The study, released Tuesday, argues that the MBTA’s strict procurement methods have prevented it from hiring the contractors needed to complete the major projects it’s budgeted for, including renovations to the red and orange lines.
A good example, Sullivan said, is the current effort to repair signal equipment on the Red Line following a derailment in June. The T on Monday said those repairs will last into October.
But Sullivan said there’s a pending project to replace the entire signal system on the Red and Orange Lines that hasn’t been done because of labor issues.
“The MBTA has on their books the complete overhaul of their Red Line and Orange Line system, but instead what’s happening now is that they’re going back and fixing 60-yearold equipment one step at a time, which takes months,” Sullivan said. “The MBTA needs more people with experience in capital delivery.”

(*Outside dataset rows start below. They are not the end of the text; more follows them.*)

1. (101)-oriented intermetallic Pu2Pd2In surface in P4/mbm, #127, 3.5 Å thick layer: DFT (LDA) (remark: not the ground state; doubtful: it includes the strain energy of another functional's geometry) surface energy γ 1.47 J/m^2
2. Ta in Im-3m, (311) surface, 5.4 Å film: vdW-DF2 (remark: doubtful: it includes the strain energy of another functional's geometry) surface energy γ 2.37 J/m^2 [lab value: Ta (Im-3m): mean surface energy 2.5 J/m² (solid-vapor, at the melting point)]
3. Rb2AuCl (rubidium gold chloride) in R-3m, #166, (10-10) face, 5.4 Å thick layer: r²SCAN+D3(BJ) surface energy γ 0.27 J/m^2
4. (001)-oriented intermetallic Ag7Al3 surface in P-1, #2, 14.0 Å thick layer: PET-MAD-S 1.6 (machine-learned potential) surface energy γ 1.12 J/m^2
5. (010)-oriented CsHSe surface in P2_1/m, #11, 11.1 Å thick layer: mBEEF (remark: doubtful: it includes the strain energy of another functional's geometry) surface energy γ 0.19 J/m^2
6. (110)-oriented intermetallic Au2Ag7Ga2 surface in C2/m, #12, 13.9 Å thick layer: DFT-PBEsol surface energy γ 0.93 J/m^2
7. (001)-oriented intermetallic HfPtPd2 surface in Cmcm, #63, 6.9 Å thick layer: DFT-r2SCAN surface energy γ 1.73 J/m^2
8. (101)-oriented intermetallic Ti3FeIr2 surface in P4/mmm, #123, 14.0 Å thick layer: DFT-r2SCAN surface energy γ 2.73 J/m^2
9. Be2ZnTe3 (beryllium zinc telluride) in Cc, #9, (010) face, 12.2 Å thick layer: DFT-HSE06 surface energy γ 0.36 J/m^2
10. Ta2Mo in I4/mmm, (110) surface, 9.1 Å film: EAM (force field) surface energy γ 2.07 J/m^2
11. (100)-oriented SrGeV2O8 surface in C2/m, #12, 8.4 Å thick layer: SCAN+rVV10 (remark: doubtful: it includes the strain energy of another functional's geometry) surface energy γ 2.01 J/m^2
12. SrRhBi in P21/m, (010) surface, 9.0 Å film: r²SCAN+SOC surface energy γ 0.85 J/m^2
13. (10-11)-oriented intermetallic Pt3Au2 surface in R-3m, #166, 9.7 Å thick layer: DFT-r2SCAN surface energy γ 1.54 J/m^2
14. K2HgTe2 (potassium mercury telluride) in C2/m, #12, (010) face, 7.0 Å thick layer: DFT (LDA) (remark: doubtful: it includes the strain energy of another functional's geometry) surface energy γ 0.16 J/m^2
15. (001)-oriented intermetallic InSn surface in Pmmn, #59, 13.4 Å thick layer: DFT-PBEsol surface energy γ 0.44 J/m^2
16. (11-20)-oriented intermetallic PdNiIn2Bi surface in P3m1, #156, 4.5 Å thick layer: HSE03 (remark: doubtful: it includes the strain energy of another functional's geometry) surface energy γ 0.63 J/m^2
17. (11-20)-oriented Ti4SiC2As surface in P-6m2, #187, 6.2 Å thick layer: DFT-r2SCAN surface energy γ 2.21 J/m^2
18. (001)-oriented intermetallic Hf5NbRu6 surface in Immm, #71, 13.6 Å thick layer: BEEF-vdW (remark: doubtful: it includes the strain energy of another functional's geometry) surface energy γ 2.22 J/m^2
19. HfSe (hafnium selenide) in I4_1md, #109, (100) face, 5.3 Å thick layer: DFT-r2SCAN surface energy γ 1.47 J/m^2
20. (110)-oriented intermetallic ZrAg2In surface in P4mm, #99, 6.8 Å thick layer: DFT (LDA) (remark: doubtful: it includes the strain energy of another functional's geometry) surface energy γ 1.43 J/m^2
21. ScNi2Ga in Fm-3m, (110) surface, 8.4 Å film: BEEF-vdW (remark: doubtful: it includes the strain energy of another functional's geometry) surface energy γ 1.37 J/m^2
22. La3Pt2Si4 in C2/m, (001) surface, 8.3 Å film: vdW-DF-cx (remark: doubtful: it includes the strain energy of another functional's geometry) surface energy γ 1.44 J/m^2
23. (110)-oriented intermetallic Fe3CoPt4 surface in P4/mmm, #123, 5.7 Å thick layer: DFT-PBEsol surface energy γ 2.57 J/m^2
24. Mg2Pd3As2 (magnesium palladium arsenide) in C2/m, #12, (100) face, 9.5 Å thick layer: DFT (LDA) (remark: doubtful: it includes the strain energy of another functional's geometry) surface energy γ 0.93 J/m^2
25. (010)-oriented intermetallic PtNiCu3 surface in Imm2, #44, 7.0 Å thick layer: MACE-MPA-0 (machine-learned potential) surface energy γ 1.63 J/m^2
26. (001)-oriented CsO4Br surface in I4_1/amd, #141, 18.5 Å thick layer: DFT-HSE06 surface energy γ 0.08 J/m^2
27. (010)-oriented Zn2SeTe surface in Cm, #8, 10.4 Å thick layer: Stillinger-Weber (force field) surface energy γ 0.80 J/m^2
28. (110)-oriented intermetallic CaRu2Ga3 surface in Cmcm, #63, 12.1 Å thick layer: DFT (LDA) (remark: doubtful: it includes the strain energy of another functional's geometry) surface energy γ 1.66 J/m^2
29. (110)-oriented intermetallic Hf2MoPd surface in Fm-3m, #225, 11.5 Å thick layer: DFT-HSE06 (remark: doubtful: it includes the strain energy of another functional's geometry) surface energy γ 2.24 J/m^2
30. LaYCu2O4 in P-3m1, (11-20) surface, 7.3 Å film: DFT-HSE06 surface energy γ 0.76 J/m^2
31. MgGa2GeN4 in I-42m, (100) surface, 6.9 Å film: r²SCAN+SOC (remark: doubtful: it includes the strain energy of another functional's geometry) surface energy γ 3.33 J/m^2
32. PtNi3Al4 in I4/mmm, (100) surface, 4.1 Å film: PET-OMat-S (machine-learned potential) surface energy γ 1.46 J/m^2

AlN₂Sc [R3̄m, #166], +2% biaxial strain in (0001), no Poisson relaxation by PBE => mh* (harmonic average over directions) 0.453 mₑ, E_strain 13.41 meV per atom, mean in-plane stress σ∥ (positive = tensile) 10.20 GPa
In2Sb2SeTe5 [Cm], on the lattice of Bi2Sb2SeTe5 by PBEsol => average nearest-neighbour interatomic distance 2.899 angstrom, ⟨dNN⟩ (In site, 6-fold coordination) 3.046 angstrom
HfZrSe2Te2 [P2/m] by r²SCAN+D3(BJ) => atomic volume 28.4 Å³ per atom
AlBiFe₂O₆ [R3, #146] by MACE-MPA-0 (machine-learned potential) => elastic tensor component C44 54.91 GPa, Hill-averaged Poisson ratio 0.328, longitudinal wave velocity of the polycrystalline aggregate 6.068 km s⁻¹, aggregate shear-wave velocity VS 3.072 km s⁻¹, Debye temperature ΘD from the average sound velocity 454.3 K
Hf₃O₈Sn [P2/m, #10], P = 3 GPa by PBEsol => mh* (harmonic average over directions) 1.712 mₑ
BaCaO₆Zr₂ [P4/mmm, #123] by PBEsol (remark: doubtful: it includes the strain energy of another functional's geometry) => heat of formation -3.30 eV per atom
LiMg₁₄Sn [Amm2, #38] by revPBE => theoretical band gap 0.00 eV
wurtzite GaSb [P63mc], -1% biaxial strain in the (10-10) plane by PET-OMAD-S (machine-learned potential) => lowest ω_opt(Γ) (< 0 if imaginary) 38.87 1/cm
HfO₆Si₂ [C222, #21], P = 4 GPa by PBE => atomic volume 16.8 Å³ per atom
CrMg₄O₇Sc [P6₃/mmc, #194] by r2SCAN => theoretical gap between occupied and unoccupied bands at the sampled k-points (may overestimate the band gap, reported as 0 below 0.1 eV) 0.00 eV
LiNRu [P6₃mc, #186] by PBE (remark: doubtful: the gap is so narrow that the bands may be inverted) => mh* (harmonic average over directions) 0.611 mₑ
Ru2CoNiAl4 [R-3m] by PET-OMat-S (machine-learned potential) => polycrystalline shear modulus in the Voigt-Reuss-Hill approximation 107.7 GPa, VRH-averaged elastic modulus E 270.5 GPa, elastic tensor component C11 334.3 GPa, elastic tensor component C12 114.3 GPa, elastic tensor component C13 105.0 GPa, elastic tensor component C33 345.8 GPa
GeSi₉ [R3m, #160] by AM05 => electron effective mass m* 0.27 mₑ
BrCl₂CsGe [P4/mmm, #123], same cell size and shape as CsSnBrCl₂ by PBE => theoretical minimum vertical band gap 1.336 eV
As2Os2O7 [Fd-3m] by SevenNet-0 (machine-learned potential) (remark: without LO-TO splitting) => top zone-centre optical mode 669 1/cm
AlAsGaN [P3m1, #156] by r2SCAN => atomic volume 16.5 Å³ per atom
CdHgAsCl [P3m1], at 0.5 GPa by PET-OMAD-S (machine-learned potential) => atomic volume 29.1 Å³ per atom
tetragonal calcium dicarbide by PBE => elastic tensor component C11 96.42 GPa, elastic tensor component C12 26.75 GPa, elastic tensor component C13 19.07 GPa, elastic tensor component C33 227.4 GPa, elastic tensor component C44 -1.42 GPa
BaO₄RhSr [I4mm, #107] by PBE (remark: doubtful) => average DOS within approximately ±0.2 eV of the Fermi level 0.501 states/eV per atom, spin polarization ratio near the Fermi energy -36.17 %, maximum site-projected spin moment 0.571 Bohr magnetons
Co3O4 [Fd-3m] by LDA => heat of formation -1.37 eV per atom [measured: formation enthalpy = -854.11 kJ/mol (298 K)]
HfN₂Zr [P6̄m2, #187] by PET-OMat-S (machine-learned potential) => lowest ω_opt(Γ) (< 0 if imaginary) 144.5 1/cm
C₈Ge₇Si [P3m1, #156], +1.6% biaxial strain in (0001), no Poisson relaxation by rev-vdW-DF2 => average DOS within approximately ±0.4 eV of the Fermi level 0.173 states/eV per atom, E_strain 6.362 meV per atom, mean in-plane stress σ∥ (positive = tensile) 4.966 GPa
W2PtNi [Pmmm], +1.5% biaxial strain in the (001) plane by EAM (force field) (remark: without LO-TO splitting) => top zone-centre optical mode 199 1/cm
InGa2AlO6 [Cm], +1.6% biaxial strain in the (001) plane, other dimensions held by HSE06@PBE => theoretical band gap 3.83 eV
vanadium(IV) telluride (VTe₂), ultrathin sheet by PBE => vacuum work function 4.57 eV
Co8Si3Ge [Pm], +1.5% biaxial strain in the (001) plane, other dimensions held by MACE-MPA-0 (machine-learned potential) => E_strain 6.961 meV per atom, mean in-plane stress σ∥ (positive = tensile) 6.516 GPa
B₂C₂CoSc₃ [Imm2, #44] by PET-OMat-S (machine-learned potential) => lowest ω_opt(Γ) (< 0 if imaginary) 183.2 1/cm
barium boride (BaB₆) [Pm3̄m, #221] by PBEsol => atomic volume 11.0 Å³ per atom [measured: volume = 11.11 Å³/atom (diffraction)]
Pb₄SSeTe₂ [C2/m, #12] by PET-OMat-S (machine-learned potential) => lowest ω_opt(Γ) (< 0 if imaginary) 16.16 1/cm
AlLaO₆Sc₂ [R3, #146] by PBE => mass density 4.772 g/cm³, average nearest-neighbour interatomic distance 2.032 angstrom, unit-cell edge length a 5.420 angstrom, lattice parameter c 14.44 angstrom, ⟨dNN⟩ (La site, 6-fold coordination) 2.554 angstrom
carborundum (SiC) [Pmma, #51] by GFN1-xTB (tight binding) => atomic volume 11.6 Å³ per atom [measured: SiC (R3m): volume = 10.33 Å³/atom (diffraction)]
Ti2SiO6 [C2], -3% uniaxial strain along [001], other dimensions held by rigid-ion Morse (force field) => E_strain 1.924 meV per atom, uniaxial stress (tension positive) -1.290 GPa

First-principles data

Crystal	Space group	System	Functional	Remark	Result
Ni2Al3	P-3m1	Al monovacancy	GGA-PBEsol	the same calculation in r2SCAN missed its lab check on diffusion in compounds	effective defect formation energy in the stoichiometric compound at 300 °C 2.88 eV
tantalum trialuminide	I4/mmm	Al self-interstitial, TiAl3 prototype, Pearson symbol tI8	r²SCAN	not checked against measurements	effective defect formation energy in the stoichiometric compound at 300 °C 4.12 eV
V_Lu on the Al-terminated C15 Al2Lu(111) surface	-	ideal surface with the energetically preferred termination	GGA-PBEsol	not checked against measurements	effective formation energy with chemical potentials set by the stoichiometric bulk crystal at 300 °C 2.59 eV
dihafnium silicide	I4/mcm	Si_Hf-V_Hf pair	GGA-PBEsol	the same calculation in r2SCAN missed its lab check on diffusion in compounds	effective defect formation energy in the stoichiometric compound at 300 °C 5.90 eV
single lutetium adatom on the lutetium-terminated (010) face of CrB-structured LuSi	-	ideal surface with the energetically preferred termination	RPBE	not checked against measurements; uses lower magnetic states in which it wasn't relaxed; this ideal face wouldn't be stable in equilibrium	effective formation energy with chemical potentials set by the stoichiometric bulk crystal at 300 °C 2.18 eV
adsorbed Ru atom on Al/Ru-terminated Ru2Al3(110) (Os2Al3 type)	-	surface reconstruction not considered	r²SCAN	not checked against measurements; its lowest form is Ru on Al's site plus Al adatom; uses lower magnetic states in which it wasn't relaxed; this ideal face wouldn't be stable in equilibrium	effective formation energy with chemical potentials set by the stoichiometric bulk crystal at 300 °C 1.61 eV
tantalum disilicide	P6_222	Ta–Si vacancy pair	r²SCAN	this method missed its lab check on diffusion in compounds	effective defect formation energy in the stoichiometric compound at 300 °C 3.93 eV
nickel disilicide	Fm-3m	Ni self-interstitial	r²SCAN	not checked against measurements; which defect holds an off-stoichiometry is unsure	effective defect formation energy in the stoichiometric compound at 300 °C 2.89 eV
hafnium monosilicide	Pnma	Hf–Si vacancy pair	GGA-PBEsol	the same calculation in r2SCAN missed its lab check on diffusion in compounds	effective defect formation energy in the stoichiometric compound at 300 °C 4.10 eV
the Pt adatom on Al/Pt-terminated fluorite PtAl2(110)	-	ideal cut	GGA-PBEsol	not checked against measurements; this ideal face wouldn't be stable in equilibrium	effective formation energy with chemical potentials set by the stoichiometric bulk crystal at 300 °C 0.06 eV
the Zr vacancy on Al/Zr-terminated L12 Al3Zr(100)	-	ideal cut, lowest-energy termination	RPBE	not checked against measurements	effective formation energy with chemical potentials set by the stoichiometric bulk crystal at 300 °C 0.59 eV
Al3Ni	Pnma	Ni self-interstitial	RPBE	not checked against measurements	effective defect formation energy in the stoichiometric compound at 300 °C 1.09 eV
Al3Li	Pm-3m	Al_Li-V_Li pair	GGA-PBEsol	the same calculation in r2SCAN missed its lab check on diffusion in compounds	effective defect formation energy in the stoichiometric compound at 300 °C 0.90 eV
Mo adatom on Si-terminated A15 Mo3Si(111)	-	ideal surface with the energetically preferred termination	RPBE	not checked against measurements; its lowest form is Mo on Si's site plus Si adatom; this ideal face wouldn't be stable in equilibrium	effective formation energy with chemical potentials set by the stoichiometric bulk crystal at 300 °C 0.53 eV
Si vacancy in the terminating Si layer of C49 ZrSi2(130)	-	ideal surface with the energetically preferred termination	GGA-PBEsol	not checked against measurements; this ideal face wouldn't be stable in equilibrium	effective formation energy with chemical potentials set by the stoichiometric bulk crystal at 300 °C -0.15 eV
Al adatom on Al/Au-terminated fluorite AuAl2(110)	-	surface reconstruction not considered	r²SCAN	not checked against measurements; this ideal face wouldn't be stable in equilibrium	effective formation energy with chemical potentials set by the stoichiometric bulk crystal at 300 °C -0.04 eV
surface Al vacancy on Al-terminated RhAl(210) (CsCl structure)	-	ideal surface with the energetically preferred termination	r²SCAN	not checked against measurements	effective formation energy with chemical potentials set by the stoichiometric bulk crystal at 300 °C 0.47 eV
Co vacancy on Si-terminated fluorite CoSi2(311)	-	ideal surface with the energetically preferred termination	RPBE	not checked against measurements; a lower form of the defect may exist; may depend on the cell's size; this ideal face wouldn't be stable in equilibrium	effective formation energy with chemical potentials set by the stoichiometric bulk crystal at 300 °C -0.15 eV
single Zr vacancy at the mixed Si/Zr-terminated ZrSi(001) surface (CrB type)	-	surface reconstruction not considered	GGA-PBEsol	not checked against measurements; uses lower magnetic states in which it wasn't relaxed; this ideal face wouldn't be stable in equilibrium	effective formation energy with chemical potentials set by the stoichiometric bulk crystal at 300 °C 0.72 eV
the Cu vacancy on Al-terminated C2/m CuAl(11-1)	-	top atoms shifted to the lowest form found in the cut's own cell, cell with β = 125°	r²SCAN	not checked against measurements; its lowest form is Al vacancy plus Al on Cu's site; this form of the face wouldn't be stable in equilibrium	effective formation energy with chemical potentials set by the stoichiometric bulk crystal at 300 °C -0.06 eV
Al3Hf	I4/mmm	Hf on Al's site paired with one Al vacancy, D022 structure	GGA-PBEsol	the same calculation in r2SCAN missed its lab check on diffusion in compounds; its lowest form is Hf vacancy plus 2 × Hf on Al's site	effective defect formation energy in the stoichiometric compound at 300 °C 2.63 eV
surface Sc vacancy on Sc-terminated ScAl(111) (CsCl structure)	-	ideal surface with the energetically preferred termination	RPBE	not checked against measurements; uses lower magnetic states in which it wasn't relaxed; this ideal face wouldn't be stable in equilibrium	effective formation energy with chemical potentials set by the stoichiometric bulk crystal at 300 °C 0.32 eV
W vacancy on Si-terminated W5Si3-type W5Si3(100)	-	ideal surface with the energetically preferred termination	GGA-PBEsol	not checked against measurements	effective formation energy with chemical potentials set by the stoichiometric bulk crystal at 300 °C 0.66 eV
surface Si vacancy on Si-terminated RuSi(111) (CsCl structure)	-	ideal surface with the energetically preferred termination	r²SCAN	not checked against measurements; this ideal face wouldn't be stable in equilibrium	effective formation energy with chemical potentials set by the stoichiometric bulk crystal at 300 °C 1.74 eV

MBTA spokesman Joe Pesaturo said “the administration has included several initiatives like those suggested by the report to cut red tape and get projects done faster in its recently filed Transportation Bond Bill, and looks forward to working with the Legislature to pass these proposals to accelerate infrastructure project delivery at the T.”
Amid growing frustrations with the MBTA’s reliability, even some critics of Pioneer Institute have come out in support of the findings.
“I don’t often agree with Pioneer, but I think this report is largely well done,” said former Massachusetts Transportation Secretary Jim Aloisi. “I think they’re right. The T has a project management crisis and is particularly shorthanded when it comes to hiring the talent it needs to up its game.”
The MBTA reported in May that it was on track to spend only $775 million of its allotted $850 million on the capital plan.
Sullivan and report co-author Ian Ollis said this disparity is in part because state laws require the T to prequalify contractors and subcontractors that have already been prequalified from another state body in order to hire them.
“There are two pages of itemized steps that the MBTA has to go through to enter a contract. Because they’re required to follow these archaic, expensive and delaying procurement rules, they have a great deal of difficulty in actually spending the money assigned to them,” Sullivan said.
“We’re calling on letting the MBTA use the same procurement methods that every other state uses.”